Suppose we have a spiral inward towards the origin $\ f:[0,\infty)\to \mathbb{C};\ f(\theta)=r(\theta)e^{i\theta}.\ $ Does $\ \sum_n f(n)\ $ converge?

Suppose we have an inward spiral converging to the origin on an argand diagram. That is, we have a differentiable function

$$f:[0,\infty)\to \mathbb{C}\quad; f(\theta)=z = r(\theta) e^{i\theta},\quad \text{with}\quad r\overset{\theta\to\infty}{\to} 0\quad \text{and}\quad \frac{dr}{d\theta}<0\quad \forall\ \theta,$$

where $\ \theta\ $ is measured in radians, anticlockwise from an axis.

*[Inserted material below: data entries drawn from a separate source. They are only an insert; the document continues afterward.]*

{"formula": "C adlayer on the Ir(211) surface", "case": "slab area 1.09 × 10⁻¹⁴ cm² per cell", "xc": "rev-vdW-DF2", "remark": "the surface itself rearranges; at best metastable in rev-vdW-DF2; lies above a mixture of thinner and denser layers in rev-vdW-DF2; may be far too high, as forms that rebuild the surface were set aside", "WF at 12.8 per nm² [eV]": 5.58, "mean Bader charge per adsorbate at 12.8 per nm² [e]": -0.47}
{"formula": "clean Ru(0001)", "case": "reaction HfCp(NMe2)3 → Hf(C5H5)(NMe2)2* + NMe2* (HfCp(NMe2)3 = (cyclopentadienyl)tris(dimethylamido)hafnium) at a full inhibitor layer of trimethylamine (bound by NMe3 → C3H8N* + ½ H2; 3.2 per nm²), less one molecule per cell,, 1.57 nm² slab cell, gas phase at 10 Pa", "xc": "transition-state theory on rev-vdW-DF2//r2SCAN+rVV10", "remark": "not checked against measurements; an unconfirmed saddle; the inhibitors move aside, over an unknown barrier; the product can fall back, so it assumes a further step that takes 1 s; with estimated vibrations", "log10 of the site-normalised net rate (s⁻¹) at 150 °C, parallel reactions not considered": -34.7, "log10 of the site-normalised net rate (s⁻¹) at 250 °C, parallel reactions not considered": -32.0, "log10 of the site-normalised net rate (s⁻¹) at 350 °C, parallel reactions not considered": -30.1}
{"formula": "Al/Ta-substituted BaTiO3 in the perovskite structure (1 Ti-site Al and 1 Ti-site Ta per 8 f.u.)", "case": "lowest-energy configuration found, zero stress, space group Cm, pseudocubic axes with a ≤ b ≤ c", "xc": "LDA", "remark": "the same calculation in r2SCAN+rVV10 missed its lab check; the cell is polar, so this may be a frozen ferroelectric's response", "soft-mode frequency ωs in the a direction [cm-1]": 123, "soft-mode frequency ωs in the b direction [cm-1]": 121, "soft-mode frequency along the c axis [cm-1]": 121, "relative contribution of the soft mode to the lattice dielectric constant along a": 0.14, "soft-mode dielectric strength normalised to the sum over all polar phonons (E ∥ b)": 0.24, "relative contribution of the soft mode to the lattice dielectric constant along c": 0.24}
{"formula": "antipolar orthorhombic (Pbca) HfO2 doped with 6.25 cat.% Si", "case": "on a (111) polar-phase template at -1% epitaxial strain, in its own energetically favored orientation, one Hf30Si2O64 quasirandom configuration", "xc": "r2SCAN+rVV10", "remark": "not checked against measurements", "shortest lattice parameter of the pseudocubic cell [Å]": 4.966, "intermediate pseudocubic lattice parameter [Å]": 5.015, "maximum pseudocubic lattice parameter [Å]": 5.183}
{"formula": "amorphous phase of In-Ga-Zn-O with 1:3:6 cation stoichiometry", "case": "O atom (bonded to 1 Ga and 2 Zn; 2.87 Å from the defect) at an O vacancy holding one H (charge -1; as H on metal; the missing O was bonded to 1 In and 2 Zn; nearest metals Zn at 1.8 Å, In at 2.1 Å, Zn at 2.8 Å, Zn at 2.8 Å and Zn at 3.0 Å)", "xc": "LAK on r2SCAN geometries", "remark": "such values missed their lab check; a learned potential made the glass; it may ionize in a larger cell; metals trap two of the electrons, and in HSE06 such forms are almost never as stable as charge +1", "¹⁷O NMR quadrupolar coupling parameter C_Q [MHz]": 5.00}
{"formula": "MgF2(110)", "case": "reaction Mg* + 2 F* + TMEDA(g) → Mg vacancy + MgF2(TMEDA)(g) (TMEDA = tetramethylethylenediamine) at a top Mg atom (originally bonded to 5 F), periodic surface cell, 1.58 nm² in area", "xc": "HSE06-D3(BJ)//r2SCAN+rVV10", "remark": "not checked against measurements", "energy change of the overall reaction per etched atom [eV]": 3.73}
{"formula": "one Hf atom on free-standing monolayer 1H-WS2 with two S vacancies, one in each face and as close as they can be", "case": "where it lands, in a periodic sheet of 79 atoms", "xc": "r2SCAN+rVV10", "ε_HOMO relative to E_vac on the atom's side [eV]": -5.23, "bottom empty electronic level, measured from the vacuum level on the side where the atom sits [eV]": -3.90}
{"formula": "Al(EtCp)I2 adsorbed on Al/Ir-terminated IrAl(110)", "xc": "rev-vdW-DF2", "remark": "this method missed its lab check on binding energies", "harmonic Gibbs free energy of adsorption at 10 Pa and 200 °C [eV]": -2.12, "harmonic Gibbs free energy of adsorption at 10 Pa and 300 °C [eV]": -1.79, "harmonic Gibbs free energy of adsorption at 10 Pa and 400 °C [eV]": -1.47}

Is it true that $\ \sum_{ n\in\mathbb{N} } f(n)\ $ converges to some $\ y\in\mathbb{C}\ ?$

An obvious counter-example attempt is to make the curve spiral toward the origin very slowly, so that for each full rotation of $\ \theta\ $ our curve is always outside of a concentric circle of radius $\ \frac{1}{n}.\ $ However, the partial sums for this attempt seem to be points that lie on approximate circles and I think these circles are quite close to each other, and these circles are only getting smaller as $\ \theta\ $ increases, so I'm not sure this attempt for divergence works.

Solution 1:

Dirichlet‘s test with $a_n=r(n)$ and $b_n=e^{in}$ shows that the series is convergent under the given conditions.